I guess I used the word drama to mirror what I see in most couples profiles. Seems to be the word de jour.

As for the garden variety issues. I will work on the tag line and other suggestions. I will work on improving my pasty farmers tan...lol. Do you even look at peoples tag lines? Do they make you look at a profile because they are so awesome? If so, what is some wording that would catch your attention. And in terms of the body of the profile what are you looking for? You yourself mentioned what you wouldn’t do, but say I shouldn’t?

As for the picture I did have on with a shirt on years ago, was just trying something different. But I see your point. And I’m not ashamed, my body is what it is. And after 50 years I’m glad it’s holding up at all..lol.

You mentioned in your profile that you are attracted to all body types and that personality and chemistry are key, yet the statements about me being pasty and put a shirt on because I’m not “lean” seems disingenuous at best. From my front porch it appears that you would judge and eliminate me solely on that. And perhaps that is the need for the shirt...lol. You also in your profile have a topless picture? Same but different?? I’m a guy who likes some mystery and anticipation. I would rather see you in jeans and a T-shirt. In fact I wouldn’t mind if we didn’t share “body parts” until we meet.
And why did you choose a photo of your feet? I’m asking these questions because I’m trying to understand the mindset of others with their profile.

And feel free to knock my grammar...lol.

Again thank you for your time and advice.

Phoenix, AZ, Us

Hi, jakeforfun. I apologize in advance for the snarly tone I'll probably use. I am experiencing my first silent moment in far too many hours and I currently hate everything. However, you aren't a member of my family, so it might be okay.

Your profile needs work, but the biggest issue is that there are a number of red flags.

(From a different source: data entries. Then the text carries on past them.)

compound & symmetry & method & atomic volume [Å3/atom] \\
\hline
CdAlSbS & I212121, no. 24 & hybrid DFT (HSE06) & 26.9 \\
Sr2CdSbP & Cmc21, no. 36 & DFT (r2SCAN) & 30.5 \\
Ba2Ni2Rh & R-3m, no. 166 & DFT (r2SCAN) & 29.4 \\
InGa2As3 & Cc, no. 9 & DFT (r2SCAN) & 24.5 \\
Er5P4S & I4/m, no. 87 & DFT (r2SCAN) & 21.6 \\
Mg6VO8 & Fm-3m, no. 225 & DFT (r2SCAN) & 9.9 \\
NiRhTe4 & C2/m, no. 12 & DFT (r2SCAN) & 24.2 \\
Sr3Au4Al4 & Immm, no. 71 & DFT (r2SCAN) & 22.2 \\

When I see an offer of discreet weekday opportunities, I immediately assume the guy is married and cheating. So will most others and that will definitely cut down on your possible matches. I know your profile says divorced, but your language is coded for cheating. I suggest not mentioning discretion or daytime playtme.

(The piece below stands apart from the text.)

compound  system  theory  remark  nearest-neighbour distance from K [angstrom]
interstitial K in amorphous WO3  defect charge +1, energetically preferred site of each cell, arithmetic mean over cells  r2SCAN  this method missed its lab check; a learned potential made the glass  2.63
interstitial K in amorphous TiSi2O6  defect charge +1, energetically preferred site of each cell, arithmetic mean over cells  r2SCAN  this method missed its lab check; a learned potential made the glass  2.79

You have been a member since 2014 and don't have a single cert. Big red flag that suggests this is a fantasy rather than a reality for you.

You use the word drama, which is not only an indicator that you might be a source of that, the way you frame it suggests couples might be on shaky ground or vulnerable in some way. You might not mean anything of the sort, but the implication is there and it won't go over well.

As for garden variety issues, your tagline is uninviting, you mention your race twice (dude, you're pasty, so even once is unnecessary), you mention your moving date twice when you needn't at all (in the event an opportunity comes up, schedule it for after 5/21). Don't mention what you won't do. If someone hands you a flogger, just hand it back with a polite thanks, no thanks. Same with peeing, without the handing back.

Tell me something about yourself. What are things that make you unique? It doesn't have to be extensive, but you are more than is appearing here. Glimpses of that unique individual are what sells you as an option.

Put on a shirt. Velma gives great advice on photos. Listen to her and do what she says, if she shows up. In the meantime, though? I would be saying it anyway, because the naked torso shot is a tired cliche, but unless you start working out more, shirts are your friends in photos.

I'm not trying to body shame you. Your body is your body and won't get in the way of finding playmates, but half naked selfies require a leaner look to be effective.

You have some issues with grammar and word choice, but I'd like to see more and different content before picking that apart.

Good luck.

Salisbury, MD, Us

Hope everyone is having a great fun evening. As you can tell since I’m writing asking for advice on my profile, instead of going out, I’m not having much luck..lol

Would love some feedback.

Thank you in advance for your time and critique.